The recently sworn-in governor of Pennsylvania says that he intends to prioritize expanding marijuana pardon opportunities, including by promoting resources in Spanish to reach more people with eligible convictions.
In an interview with AL DÍA, Gov. Josh Shapiro (D) was asked about the pardon project that launched under his predecessor last year through the state Board of Pardons (BOP).
“I want to build on that program. I want to see it continue. And I want to see more people be able to get help to earn a pardon as a result of it,” he said, adding that he felt the initiative was “somewhat confusing for people” when it was rolled out under former Gov. Tom Wolf (D), which contributed to underwhelming clemency results.
“It was hard for people to know if they qualified or not,” Shapiro said in the interview, which was taped ahead of his inauguration and posted last week after he was sworn in. “We need to do a lot more in other languages, other than English, to ensure that everyone has the ability to know that this program exists. We’ll put a lot more out in Spanish to ensure that we’re reaching communities that have oftentimes been left behind in this.”
The pardon project that Wolf and then-Lt. Gov. John Fetterman (D) led ultimately resulted in just over 200 acts of relief for those who applied, even though thousands submitted applications seeking clemency.
That said, the prior administration did work proactively in other ways to facilitate relief, and by the end of his tenure, Wolf had about 2,540 total pardons under his belt—the most of any governor in the state’s history—with at least a quarter of those going to people with prior marijuana convictions.
Advocates are optimistic that Shapiro, who previously served as the state’s attorney general, will continue that legacy as state lawmakers again seek to legalize cannabis this session.
“Under the leadership of Austin Davis, my lieutenant governor, you’ll see the marijuana pardons project take on even even more prominence in our administration,” he said. “More people hopefully will qualify, more people will earn a pardon and more people will have this slate clean so that they can move forward.”
“I feel very strongly about this,” he said. “And I think what we need to do is build on the important work that Governor Wolf has done to clarify the rules, to clarify the process, to make it quicker and to be able to get more people the pardons that I personally believe they deserve.”
The new governor also supports broader legalization, and he made it a tenet of his gubernatorial campaign. But as it stands, it remains illegal to smoke marijuana in Pennsylvania, regardless of whether the person is 21 and older.
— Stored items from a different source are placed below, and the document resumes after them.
* hexagonal V<sub>3</sub>O<sub>8</sub> [#194]: ML-r2SCAN+U shifted to the HSE06 gap Abbe number V<sub>d</sub> 9
* CsRb2CdH5 [I4/mcm]: ML-r2SCAN+rVV10 shifted to the HSE06 gap Abbe number V<sub>d</sub> 20
* triclinic Cu<sub>2</sub>MgCo<sub>4</sub>(PO<sub>4</sub>)<sub>6</sub> [#1]: ML-r2SCAN+U shifted to the HSE06 gap Abbe number V<sub>d</sub> 10
* Ga3AlCl6 [Cmc21]: ML-r2SCAN+rVV10 shifted to the HSE06 gap Abbe number V<sub>d</sub> 17
* cubic Fr<sub>2</sub>NaAlH<sub>6</sub> [#225]: ML-r2SCAN shifted to the HSE06 gap Abbe number V<sub>d</sub> 24
* triclinic Mn<sub>3</sub>AuCr<sub>2</sub>(PO<sub>4</sub>)<sub>6</sub> [#1]: ML-r2SCAN+U shifted to the HSE06 gap Abbe number V<sub>d</sub> 10
* Ra2HfO4 [I4/mmm]: ML-r2SCAN shifted to the HSE06 gap Abbe number V<sub>d</sub> 39
* tetragonal Sr<sub>2</sub>SiO<sub>4</sub> [#139]: ML-r2SCAN shifted to the HSE06 gap Abbe number V<sub>d</sub> 58
* triclinic Be<sub>18</sub>H<sub>18</sub>O<sub>2</sub> [#2]: ML-r2SCAN+rVV10 shifted to the HSE06 gap Abbe number V<sub>d</sub> 17
* orthorhombic KYMo<sub>2</sub>O<sub>8</sub> [#62]: ML-r2SCAN shifted to the HSE06 gap Abbe number V<sub>d</sub> 30
* monoclinic Mn<sub>3</sub>FeV<sub>2</sub>(PO<sub>4</sub>)<sub>6</sub> [#8]: ML-r2SCAN+U shifted to the HSE06 gap Abbe number V<sub>d</sub> 10
* orthorhombic K<sub>2</sub>SiO<sub>3</sub> [#47]: ML-r2SCAN shifted to the HSE06 gap Abbe number V<sub>d</sub> 67
* CaPdF5 [C2/c]: ML-r2SCAN+U shifted to the HSE06 gap Abbe number V<sub>d</sub> 6.1
* BaHf4(PO4)6 [R-3]: ML-r2SCAN shifted to the HSE06 gap Abbe number V<sub>d</sub> 60
* CsLi2TlTiO4 [P1]: ML-r2SCAN+rVV10 shifted to the HSE06 gap Abbe number V<sub>d</sub> 23
* triclinic N<sub>16</sub>H<sub>19</sub>CrSe<sub>2</sub> [#2]: ML-r2SCAN+rVV10 shifted to the HSE06 gap Abbe number V<sub>d</sub> 34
- F-43m BAs(110) on Pm-3m ScPd3(111): ML-r2SCAN+rVV10 (remark: this method failed a lab check) work of separation 2.6 J/m²
- SiO2(100) (P4_12_12)/MoP2(010) (Cmc2_1) stack: ML-r2SCAN+rVV10 (remark: this method failed a lab check) work of separation 1.8 J/m²
- Na(100) (Im-3m)/BaMoO4(001) (I4_1/a) stack: ML-r2SCAN+rVV10 (remark: this method failed a lab check) work of separation 0.5 J/m²
- LaCu2(10-10) (P6/mmm)/SrS(100) (Fm-3m) stack: ML-r2SCAN+rVV10 (remark: this method failed a lab check) work of separation 1.0 J/m²
- Pm-3m Mg3NF3(100) on Fm-3m LiI(100): ML-r2SCAN+rVV10 (remark: this method failed a lab check) work of separation 0.5 J/m²
- Ti5Si4(001) (P4_12_12)/InAs(100) (F-43m) stack: ML-r2SCAN+rVV10 (remark: this method failed a lab check) work of separation 2.5 J/m²
- VB(111) (Cmcm)/W5Si3(110) (I4/mcm) stack: ML-r2SCAN+rVV10 (remark: this method failed a lab check) work of separation 5.0 J/m²
- Bi2Te2Se(0001) (R-3m)/CdTe(110) (F-43m) stack: ML-r2SCAN+rVV10 (remark: this method failed a lab check) work of separation 0.2 J/m²
- BaF2(111) (Fm-3m)/Ru(10-10) (P6_3/mmc) stack: ML-r2SCAN+rVV10 (remark: this method failed a lab check) work of separation 0.9 J/m²
- NbC(100) (Fm-3m)/MgCO3(10-14) (R-3c) stack: ML-r2SCAN+rVV10 (remark: this method failed a lab check) work of separation 0.6 J/m²
- Ba2ZrS4(001) (I4/mmm)/AgAlS2(110) (I-42d) stack: ML-r2SCAN+rVV10 (remark: this method failed a lab check) work of separation 0.7 J/m²
- CsF(100) (Fm-3m)/HoAs(100) (Fm-3m) stack: ML-r2SCAN+rVV10 (remark: this method failed a lab check) work of separation 0.6 J/m²
- P-6m2 TaN(10-10) on R-3m MgAl2Se4(0001): ML-r2SCAN+rVV10 (remark: this method failed a lab check) work of separation 0.3 J/m²
- MgCu2(111) (Fd-3m)/RbCaF3(100) (Pm-3m) stack: ML-r2SCAN+rVV10 (remark: this method failed a lab check) work of separation 0.8 J/m²
- BeSe(100) (F-43m)/TiN(100) (Fm-3m) stack: ML-r2SCAN+rVV10 (remark: this method failed a lab check) work of separation 1.4 J/m²
- NaLuS2(10-14) (R-3m)/InGaP2(001) (P-4m2) [zincblende (100)] stack: ML-r2SCAN+rVV10 (remark: this method failed a lab check) work of separation 0.9 J/m²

ML estimates for real and hypothetical materials:

ML-r2SCAN meta-GGA predicts that amorphous Bi12Ge23Se65 (remark: a learned potential made the glass) has an εs of 11.3. ML-r2SCAN with HSE06 band edges gives a Cs vacancy defect (Vac_Cs) in Cs3Sc(PO4)2 (P2_1) (under the most favorable growth conditions for the defect) (remark: further charges may be stable) an E_form (EF at midgap) of -0.20 eV.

Predictions of a model fitted to DFT for known or invented materials

Calculations on tetragonal ordered Zr0.8Ti0.2Rh (P4/mmm) with ML-r2SCAN meta-GGA yield a formation energy of -0.78 eV/atom. With ML-r2SCAN meta-GGA, we obtain for a (0001)-oriented surface of rhombohedral Fe53Rh (R32) an adsorption energy of O by r2SCAN of -1.18 eV.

It remains to be seen whether the legislature is prepared to act on cannabis in the new session, however, especially given ongoing uncertainty about the makeup of the legislature, which saw Democratic gains in the House during the last election but complications in the weeks since. One Democratic member passed since Election Day, and two others have resigned to take other offices.
Marijuana policy also came up during an inauguration celebration for Shapiro last week, with musicians discussing the issue and Wiz Khalifa at one point urging adults 21 and older to smoke cannabis despite ongoing prohibition in the state.